I watched her testimony. I watched Kavanaugh's. That night when I'd had enough, I took myself out to dinner and to the Fathom Events' "King Lear" with Ian McKellan--a film of the play from London, captured live. "Lear" is a typical Shakespeare tragedy, by which I mean almost everyone dies. It felt like a party. Popcorn and my silent cheers every time another manipulative character met his/her bloody end. Though I flinched and squirmed when Cornwall gouged out the good Gloucester's eyes. Earlier in front of the TV, I'd felt like gouging out my own.

Christine Blasey Ford walked into an environment where she knew no one except the small coterie of lawyers, husband, and maybe another few persons that she'd brought with her. She was in a room mostly populated by men to talk about being sexually assaulted. In a strange city. In a different time zone. Participating in a process she knew so little about that she was surprised to learn just a few weeks earlier, that she'd need a lawyer. She was there to tell what had happened to her 36 years  earlier. A story of assault and how she'd feared for her life. A hazy story with many of its details lost to memory's inherent failings while other details had drilled themselves into her being.

Dr. Ford suffers from anxiety. Check. She suffers from claustrophobia. Check. She's afraid to fly. Check. Yet she flew to D.C. to appear at the hearing. Check. While the fear of flying yet flying conundrum seemed to puzzle a few people, I wasn't one of them. I am afraid to fly. Flying is anxiety and claustrophobia combined. But I have to fly if I want to get to the places I need to go. I need an aisle seat. Near the front or the rear of the cabin. I need booze. I need the strange man sitting next to me not to touch me. Not his leg against my leg. Not his arm against mine. I need more booze. I need something completely engaging to read. Preferably something somewhat terrifying. Though not something terrifying about flying. Terror to cure terror. A weird homeopathy.  I might watch a movie if there's an appealing one offered, but if there's genuine emotional content, often I will sob uncontrollably--like I did recently when I watched the the Mr. Rogers movie on the way back from Minnesota. Love and its companion emotions  move us in the face of terror. Those are the moments during the hearing that Christine Blasey Ford cried.

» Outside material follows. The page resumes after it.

{"compound": "amorphous In-Ga oxide (In:Ga = 3:1)", "system": "O atom (bonded to 2 In and 1 Ga; 2.90 Å from the defect) at an O vacancy (charge 0; the missing O was bonded to 2 In and 1 Ga; nearest metals Ga at 1.6 Å, In at 2.2 Å, In at 2.6 Å, Ga at 3.0 Å and In at 3.6 Å)", "method": "r²SCAN", "remark": "such values missed their lab check; a learned potential made the glass", "quadrupole coupling C_Q of ¹⁷O [MHz]": 3.60, "field-gradient asymmetry η": 0.82}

Bret Kavanaugh was in his element. D.C. Familiar faces. Scores of men ready to believe him, rooting for him, the esteemed federal judge. Yet he came in full of bluster and protest. He would not or could not answer many questions directly. I might believe that he believes that he did not attack Dr. Ford. But that doesn't mean that he didn't attack her. In the best case scenario that I can imagine the Bret Kavanaugh of then and the Bret Kavanaugh of now might not know one another, but there was a struggle going on inside the weeping man blustering and bullying in order to protect his honor. A knock-down, belligerent, eye-gouging battle wherein the now Bret would pluck out the "vile jelly" in order to not see the past Bret.

I was such a stupid 15-year-old. I would not have survived the wild 80s in a big anonymous suburb brimming with affluence and influence. But I know how boys can be boys. In 1970 I went to a party in the woods after prom with my date. A bonfire, the night night sky through the treetops. Stars in my eyes. Romance. A perfecting ending to big event of senior year. But the only other girl was leaving just as I arrived. "Hey, why don't you pull a train for us?" one of the football players asked minutes later. I didn't know what that phrase meant. I'd never heard it. The look in that boy's eyes told me. The laughter of the other boys told me. I remember all their faces in the firelight. And their names. I remember how my date escorted me back to the car and we left.

I want to hear the testimony from the other women who've accused Kavanaugh and those who have told about his drinking. There are so many survivors of sexual assault. I want those stories. Terror to cure terror. Voices to give voice. Every time a woman speaks, another woman will speak. I have to believe that story by story, vote by vote, jail sentence by jail sentence, impeachment by impeachment, change will push its way forward. And I believe that the good men, even those who have suffered from the madness of not understanding, of not believing will, like Lear, come around to see the truth of their own tragedy.


Get thee glass eyes, 
And like a scurvy politician seem 
To see the things thou dost not. 
---(Lear to the blinded Gloucester)

2 comments:

Anonymous said...

You've written a beautiful essay about such an ugly thing. This has been the hardest week to get through. I'm never going to forget the sneering anger on their faces, especially Graham and the liar Kavanaugh. I've surveyed most of the women I know, every single one has experienced sexual harassment or assault. Every Single One. Thank you for writing here.
Xoxo
Barbara

37paddington said...

I too believe her. I too admire her courage. I too despise those sneering, entitled, rageful men who think women beneath them and how dare we question them. i am shaking with rage and memories of my own. and we go on. thank you for this.